The electric field outside a charged long straight wire is given by `E = (1000)/(r ) V m^(-1)`, and is directed outwards. What is the sign of the charge on the wire ? If two points `A` and `B` are situated such that `r_(A) = 0.2 m` and `r_(B) = 0.4 m`, find the value of `(V_(B) - V_(A))`.

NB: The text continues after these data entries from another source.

Computed values

1. GdHAt2 in P63/mmc: HSE06+D3(BJ) calculated band gap 2.85 eV
2. Ti2NbMo5 in C2/m: optB86b-vdW density of states within about 0.2 eV of the Fermi level 0.984 states/eV per atom
3. K3GeSe3 in C2/m, ε_biax = -2.4% in the (010) plane: r²SCAN0 calculated smallest direct gap 3.792 eV
4. HfZrS4 in P2/m, uniaxial strain ∥ [010]: -3%: r²SCAN+rVV10 energy relative to the unstrained cell 9.495 meV/atom, uniaxial stress, positive in tension -4.530 GPa
5. MoAsP in C2/m: SOGGA volume 15.4 Å³/atom
6. NiCuZnAl in Cmm2: AM05 density of states within about 0.4 eV of the Fermi level 0.359 states/eV per atom
7. Al5N2P2Sb in R3m, uniaxial strain ∥ [11-20]: +0.75%: HSE06 hybrid DFT energy relative to the unstrained cell -0.166 meV/atom, uniaxial stress, positive in tension 0.154 GPa
8. RhCu2Al in P4mm: r²SCAN+rVV10 density of states within about 0.2 eV of the Fermi level 0.366 states/eV per atom, mean Fermi velocity 5.145 10⁵ m/s, Drude plasma energy (mean over directions) 5.133 eV, Drude plasma energy (in the basal plane) 5.641 eV, Drude plasma energy (along c) 3.927 eV, resistivity times mean free path, ρλ (mean over directions) 13.08 10⁻¹⁶ Ω m²
9. Nb4Ni in C2/m: HSE06 hybrid DFT density of states within about 0.2 eV of the Fermi level 0.683 states/eV per atom
10. SnSi2Ge3 in P3m1: GFN1-xTB (tight binding) bulk modulus 70 GPa
11. ScTi in P-6m2, superlattice, 3/3 stacking: DFT (PBEsol) density 3.881 g/cm³, mean distance to the nearest neighbour 2.913 Å, lattice constant a 3.075 Å, lattice constant c 14.55 Å, mean distance from Ti to its 12 nearest neighbours 2.972 Å, mean distance from Sc to its 12 nearest neighbours 3.111 Å
12. Sc2C in I41/amd, on the lattice of Sc2O: r2SCAN meta-GGA mean distance to the nearest neighbour 2.190 Å, mean distance from the C site to its 6 nearest neighbours 2.222 Å
13. CrCo2In in Fm-3m: r2SCAN meta-GGA lowest optical phonon at the zone centre (negative if imaginary) 197.9 cm⁻¹
14. HfTa3Cr8 in P-4m2: PET-OMat-S (machine-learned potential) elastic constant C44 93.18 GPa, Poisson's ratio (Hill average) 0.338, longitudinal speed of sound in a polycrystal 5.562 km/s, transverse speed of sound in a polycrystal 2.752 km/s, elastic Debye temperature 380.8 K
15. Ga3B2As5 in Imm2: DFT (PBEsol) lowest optical phonon at the zone centre (negative if imaginary) 65.52 cm⁻¹
16. Rb2LiScCl6 in Fm-3m: HSE06 hybrid DFT formation energy -2.19 eV/atom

Calculated properties

| Crystal | Case | Method | Remark | ΔE vs. 0.125 BaTiO3 (perovskite) + 0.875 BaZrO3 (perovskite) [meV per formula unit] |
|---|---|---|---|---|
| Zr-alloyed BaTiO3 perovskite with 7 Zr on the Ti sublattice per 8 formula units | one quasi-random cell, stress-free | r2SCAN+rVV10 | not checked against measurements | 27.8 |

First-principles data

crystal, space group, case, theory, remark, result
MgZnSSe (11-20), P3m1, slab thickness = 10.0 Å, HSE06@PBE, -, computed band gap 3.5 eV
TiNiGeSi (100), Pmn2₁, slab thickness = 7.6 Å, DFT (PBE), doubtful: it includes the strain energy of another functional's geometry, surface energy 1.1 J/m2
In₂CS (11-20), P3m1, slab thickness = 5.7 Å, DFT (PBEsol), -, ionization energy 4.8 eV
Co3ZnF8, P2/m, -, PBE+U, -, largest spin moment on one atom 2.828 μB
Cd₃F₂Br₄ (100), I4/mmm, slab thickness = 4.1 Å, SevenNet-l3i5+D3(BJ) (machine-learned potential), -, surface energy 0.3 J/m2
Sc3In2N5, Immm, "neutral In-on-Sc antisite (site 2 of 2), 30-atom cell", DFT (PBEsol), -, mean outward shift of the defect site's first shell of neighbours 0.062 Å; largest shift of a host atom 0.080 Å
Janus SnSSe, -, "two-dimensional crystal, 4L", PBE+D3(BJ), doubtful, ionization energy 6.4 eV
ordered K₀.₅Na₀.₅H (110), P4/mmm, slab thickness = 12.8 Å, rSCAN, -, electron affinity 0.8 eV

DFT (r2SCAN) run on non-crystalline InGaZnO4, O atom (bonded to 2 In and 2 Zn at 1.96 to 2.42 Å), defect-free, quenched sample 3 (remark: such values missed their lab check; a learned potential made the glass) finished: quadrupole coupling C_Q of ¹⁷O = 3.11 MHz, field-gradient asymmetry η = 0.24
transition-state theory on HSE06-D3(BJ)//r2SCAN+rVV10 run on amorphous SiO2 surface bearing 4.1 OH groups per nm², reaction O-H* + TaCl5 → O-TaCl4* + HCl at a full inhibitor layer of (dimethylamino)trimethylsilane (bound by SiMe3(NMe2) + H* → SiC3H9* + C2H7N; 2.8 per nm²), less one molecule per cell,, 1.45 nm² cell, gas at 10 Pa (remark: not checked against measurements; one patch of a glass that a learned potential made; the slab has a lower form; with estimated vibrations) finished: log10 of the net rate per site in s⁻¹, ignoring competing reactions (250 °C) = 0.2, log10 of the net rate per site in s⁻¹, ignoring competing reactions (400 °C) = 0.0, log10 of the net rate per site in s⁻¹, ignoring competing reactions (550 °C) = -0.1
Computed values

FeCeGe3 (I4mm), under 2.5 GPa | DFT (PBEsol) | V/N: 17.2 Å³ per atom
NaBeAs (P63/mmc) | HSE06 hybrid DFT | theoretical VBM–CBM gap: 2.01 eV
CdBa4Te5 (I4/mmm), at the lattice parameters of Ba4SrTe5 | BLYP | theoretical VBM–CBM gap: 0.62 eV
Sc4MgC2S (P-6m2) | HSE06 hybrid DFT (remark: doubtful: it includes the strain energy of another functional's geometry) | formation enthalpy: -0.99 eV per atom
Sc2Ba2O5 (P4/mmm) | rigid-ion Morse (force field) | V/N: 15.9 Å³ per atom
Al4PdNiRu4 (Amm2), under uniaxial strain of -1% in the [001] direction | HSE06 hybrid DFT | DOS within ~0.2 eV of EF: 0.682 states/eV per atom | ΔE vs. the undeformed cell: 0.891 meV atom⁻¹ | stress along the uniaxial loading direction (positive for tension): -2.066 GPa
platinum digermanide (Pnnm), under biaxial strain of +2% in the (001) plane | HISS | theoretical VBM–CBM gap: 0.00 eV; vs expt.: unstrained PtGe2 (Pnnm): band gap 0 eV (metallic, no gap)
Zn7S5Te2 (R3m) | Stillinger-Weber (force field) | B0: 106 GPa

crystal & space group & case & measured & theory & remark & calculated E$_g$ (direct) [eV] \\
\hline
AuScSe$_2$ & No. 156 & +2.4% biaxial (11-20) strain at constant perpendicular cell length & - & r²SCAN+rVV10 & - & 0.170 \\
Zn$_2$STe & No. 160 & +1.6% biaxial (0001) strain at constant perpendicular cell length & - & PBE+D3 & - & 0.288 \\
Al$_3$As$_2$Sb & No. 119 & (001) plane strained biaxially by -2% & - & B3LYP & - & 2.494 \\
WMoSe$_2$Te$_2$ & No. 156 & sheared by +2.25% between the [11-20] and [0001] axes & - & GW (G0W0@PBE) & - & 1.567 \\
GaAlN$_2$ & No. 8 & (001) plane strained biaxially by +2.4% & - & DFT (PBE) & - & 2.435 \\
Cd$_4$S$_2$SeTe & No. 156 & - & - & DFT (PBE) & doubtful: the gap is so narrow that the bands may be crossed or inverted & 0.033 \\
wurtzite ZnTe & P63mc & +3% biaxial strain in the (0001) plane, other dimensions held & ZnTe (P63mc): band gap = 2.3 eV (nanostructure, micro-photoluminescence of single nanowires at room temperature) & PBE0@PBE & - & 2.637 \\
InBN2 & P3m1 & - & - & PBE0@PBE & - & 2.543 \\
In$_2$Al$_3$P$_3$As$_2$ & No. 160 & (0001) plane strained biaxially by +0.8% & - & RPBE & - & 1.239 \\
BiSbTe$_3$ & - & two-dimensional crystal & - & HSE06@PBE & - & 1.387 \\
stishovite (SiO2) & P42/mnm & - & optical gap = 8.75 eV (single crystal, 290 K, optical absorption threshold) & r2SCAN meta-GGA & - & 6.151 \\
AlBP2 & P3m1 & - & - & SCAN & - & 1.283 \\
BaPbTi$_2$O$_6$ & No. 123 & (110) plane strained biaxially by +2% & - & DFT (PBE) & - & 1.896 \\
Na2KBiF6 & Fm-3m & - & - & DFT (PBEsol) & - & 3.753 \\
wurtzite AlAs & No. 186 & +3% biaxial (0001) strain at constant perpendicular cell length & unstrained AlAs (zinc blende, F-43m): smallest direct gap = 3.03 eV (300 K) & GW (G0W0@PBE) & - & 1.994 \\
GaN & - & - & band gap = 3.34 eV & DFT-LDA & - & 1.701 \\
SnO$_2$ & No. 180 & - & SnO2 (rutile, P42/mnm): band gap = 3.6 eV (direct, low temperature) & revPBE & - & 2.180 \\
TiO$_2$ & No. 136 & in the unit cell of SnO$_2$ & unstrained TiO2 (anatase, I41/amd): smallest direct gap = 3.98 eV (experiment quoted from earlier work) & GW (G0W0@PBE) & - & 2.507 \\
AlGaPAs & No. 26 & at 1 GPa & - & SCAN & - & 1.596 \\
Cd$_4$HfSnO$_8$ & No. 10 & - & - & r2SCAN meta-GGA & - & 1.530 \\
MgZn$_2$O$_3$ & No. 8 & Cm ordering, 39% unlike pairs & MgZn2O3 (alloy, P63mc): band gap = 3.99 eV (film, optical transmission) & HSE06@PBE & - & 3.290 \\
NaI & Fm-3m & +1% biaxial strain in the (111) plane & unstrained NaI (Fm-3m): band gap = 5.9 eV (at an uncertain temperature) & TPSS & - & 3.822 \\
In2GaAl3P3As3 & Cm & - & - & DFT (PBEsol) & - & 1.260 \\
vacancy-ordered double perovskite Cs$_2$PbCl$_6$ & - & - & - & PBEsol+D3(BJ) & - & 1.163 \\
We ran PBEsol on a neutral interstitial hydrogen atom (H<sub>i</sub>) in MoGeSi (Pnma) (24-atom cell) and found that its maximum atomic displacement in the host lattice is 0.191 Å.
When Mg<sub>2</sub>SO (P4/mmm) is calculated with SevenNet-l3i5 (machine-learned potential), the formation energy referenced to the Fm-3m phases of MgO and MgS is 337.8 meV per atom.
When a neutral aluminum vacancy (VAl) (site 2 of 3) in Al<sub>6</sub>WNb (Cmmm) (32-atom cell, from the pure elements) is calculated with PBEsol, the E<sub>f</sub> is 1.10 eV.
We ran MACE-MPA-0 (machine-learned potential) on MgGeSn<sub>2</sub>O<sub>6</sub> (R3) and found that its polycrystalline shear modulus in the Voigt-Reuss-Hill approximation is 41.81 GPa, its E<sub>VRH</sub> is 112.9 GPa, its elastic stiffness coefficient c<sub>11</sub> is 209.2 GPa, its elastic stiffness coefficient c<sub>12</sub> is 133.6 GPa, its elastic stiffness coefficient c<sub>13</sub> is 82.59 GPa and its elastic stiffness coefficient c<sub>33</sub> is 154.0 GPa.
We ran PBEsol on a neutral Al vacancy (site 2 of 3) in LuAl3O6 (R3) (40-atom cell, from the pure elements) and found that its E<sub>f</sub> is 11.36 eV.
We ran LDA on a neutral H interstitial in NaH6TeO6F (R3) (30-atom cell) (remark: doubtful) and found that its total spin moment m<sub>s</sub> of the cell is 0.001 μ_B and its maximum local spin moment is 0.000 μ_B.
When the (001) surface of PdNiGe (P4/nmm) (12.6 Å film) is calculated with PBE, the workfunction is 4.35 eV.
We ran PBEsol on a (11-20)-oriented surface of Mn<sub>2</sub>SrAs<sub>2</sub> (P-3m1) (4.0 Å film) (remark: not the ground state) and found that its workfunction is 3.48 eV.
When a (0 0 1)-oriented surface of cotunnite-type BaI<sub>2</sub> (21.1 Å film) is calculated with PBEsol, the surface energy is 0.18 J/m^2.
When a (10-10)-oriented surface of Ag<sub>2</sub>F (P-3m1) (7.5 Å film) is calculated with PBE, the density of states within about 0.2 eV of the Fermi energy is 0.149 states/eV per atom.
We ran PBEsol on SnCuAg<sub>2</sub> (P2<sub>1</sub>/m) and found that its density of states within about 0.2 eV of the Fermi energy is 0.247 states/eV per atom.
We ran r²SCAN on the neutral fluorine self-interstitial (F<sub>i</sub>) in AlKF<sub>4</sub> (P4/mbm) (24-atom cell) and found that its computed largest energy gap near the Fermi level is 5.918 eV and its computed E<sub>LUMO</sub> − E<sub>HOMO</sub> is 2.171 eV.
Experimentally, TiO2 (P42/mnm) has a volume of 10.41 Å³/atom (diffraction). When TiO<sub>2</sub> (Pnma) is calculated with PBE, the V/N is 17.0 Å3/atom.
When a (010) film of Ca2AgSi (about 8 Å thick (on the ordered crystal's own axes), with Au for the outermost Ag) is calculated with PBE+rVV10L, the density of states within about 0.2 eV of the Fermi energy is 0.508 states/eV per atom.
We ran HSEsol on a (11-20)-oriented surface of BiSb (R3m) (8.9 Å film) and found that its computed minimum direct band gap is 0.587 eV.
We ran r²SCAN on a (10-10)-oriented surface of 4H-Ge (13.9 Å film, hydrogen-capped) and found that its nucleus-to-nucleus film thickness excluding hydrogen atoms is 12.58 Å and its minimum pair distance r<sub>min</sub> (H atoms omitted) is 2.436 Å.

Computed values

Within MACE-MPA-0 (machine-learned potential), ordered Na₁.₅Li₁.₅P [#47] is found to have a lowest optical phonon frequency at Γ (imaginary shown as negative) of -62.04 cm⁻¹.
MnFePt6 [P4/mmm] was studied in PET-OMat-S (machine-learned potential), where its lowest optical phonon frequency at Γ (imaginary shown as negative) equals 75.61 cm⁻¹.
Al₂NP [#156] (biaxially strained by -1% in the (0001) plane) was studied in DFT-PBEsol, where its lowest optical phonon frequency at Γ (imaginary shown as negative) equals 141.4 cm⁻¹.
AuCu9Sn2 [P3m1] was studied in SevenNet-l3i5 (machine-learned potential), where its lowest optical phonon frequency at Γ (imaginary shown as negative) equals 15.65 cm⁻¹.
Within GFN1-xTB (tight binding), w-BN [#186] (+1.5% (0001) biaxial strain, out-of-plane dimension fixed) is found to have a lowest optical phonon frequency at Γ (imaginary shown as negative) of 452.5 cm⁻¹.
Li₃Sb [#225] was studied in PET-OMAD-S (machine-learned potential), where its lowest optical phonon frequency at Γ (imaginary shown as negative) equals 175.2 cm⁻¹.
Within DFT-PBE, a nanosheet of ordered AlSe₀.₅S₀.₅ is found to have a lowest optical phonon frequency at Γ (imaginary shown as negative) of 72.10 cm⁻¹.
B2NP [R3m] was studied in DFT-PBEsol, where its lowest optical phonon frequency at Γ (imaginary shown as negative) equals 289.8 cm⁻¹.
Cr6GaPb [Pm-3] was studied in PET-OMat-S (machine-learned potential), where its lowest optical phonon frequency at Γ (imaginary shown as negative) equals 91.83 cm⁻¹.
ordered W₀.₅Mo₀.₅N [#156] was studied in PET-OMat-S (machine-learned potential), where its lowest optical phonon frequency at Γ (imaginary shown as negative) equals 83.99 cm⁻¹.
Within DFT-PBE, a sheet of TaPtS4 (+3% biaxial strain in its plane) is found to have a lowest optical phonon frequency at Γ (imaginary shown as negative) of -63.24 cm⁻¹.
Sn₂GeSiO₈ [#65] was studied in rigid-ion Morse (force field), where its lowest optical phonon frequency at Γ (imaginary shown as negative) equals 54.39 cm⁻¹.
Within PBE+D3(BJ), CuPt-ordered InGaSb2 [R3m] (at 4 GPa) is found to have a lowest optical phonon frequency at Γ (imaginary shown as negative) of 22.99 cm⁻¹.
Hf3Nb3CN5 [P4mm] was studied in PET-OMat-S (machine-learned potential), where its lowest optical phonon frequency at Γ (imaginary shown as negative) equals 37.32 cm⁻¹.
SiGe [Imm2] (-2.25% biaxial strain in the (100) plane) was studied in DFT-PBE, where its lowest optical phonon frequency at Γ (imaginary shown as negative) equals 97.76 cm⁻¹.
Within DFT (LDA), Ge2SiC [P-6m2] (at 1.5 GPa) is found to have a lowest optical phonon frequency at Γ (imaginary shown as negative) of -217.2 cm⁻¹.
r²SCAN run on GaIn2Rh2 (Immm) finished: reflection dip wavelength λ_dip = 470 nm, reflectance at the local minimum of the reflection spectrum = 37 %
r²SCAN run on Sn2In (I4/mmm) finished: reflection dip wavelength λ_dip = 740 nm, reflectance at the local minimum of the reflection spectrum = 82 %
r2SCAN+rVV10 run on Ba3Y3ScTe8 (R-3m) finished: reflection dip wavelength λ_dip = 420 nm, reflectance at the local minimum of the reflection spectrum = 24 %
r²SCAN run on BaSrAu2In2 (P-3m1) finished: reflection dip wavelength λ_dip = 400 nm, reflectance at the local minimum of the reflection spectrum = 17 %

To solve the problem step by step, we will first determine the sign of the charge on the wire and then calculate the potential difference \( V_B - V_A \) between points A and B. ### Step 1: Determine the sign of the charge on the wire Given that the electric field \( E \) outside the charged long straight wire is given by: \[ E = \frac{1000}{r} \, \text{V/m} \] and it is directed outwards. The direction of the electric field indicates the nature of the charge. If the electric field is directed outward from the wire, it means that the wire has a positive charge. **Conclusion for Step 1:** The charge on the wire is **positive**. ### Step 2: Calculate the potential difference \( V_B - V_A \) The potential difference between two points in an electric field can be calculated using the formula: \[ V_B - V_A = -\int_{r_A}^{r_B} E \, dr \] Given that: - \( r_A = 0.2 \, \text{m} \) - \( r_B = 0.4 \, \text{m} \) Substituting the expression for \( E \): \[ V_B - V_A = -\int_{0.2}^{0.4} \frac{1000}{r} \, dr \] ### Step 3: Perform the integration The integral of \( \frac{1}{r} \) is: \[ \int \frac{1}{r} \, dr = \ln r \] Thus, we have: \[ V_B - V_A = -1000 \left[ \ln r \right]_{0.2}^{0.4} \] Calculating the definite integral: \[ = -1000 \left( \ln(0.4) - \ln(0.2) \right) \] Using the property of logarithms: \[ \ln(0.4) - \ln(0.2) = \ln\left(\frac{0.4}{0.2}\right) = \ln(2) \] So we can rewrite the potential difference as: \[ V_B - V_A = -1000 \ln(2) \] ### Step 4: Substitute the value of \( \ln(2) \) Using the approximate value \( \ln(2) \approx 0.693 \): \[ V_B - V_A = -1000 \times 0.693 = -693 \, \text{V} \] ### Final Answer Thus, the potential difference \( V_B - V_A \) is: \[ V_B - V_A = -693 \, \text{V} \]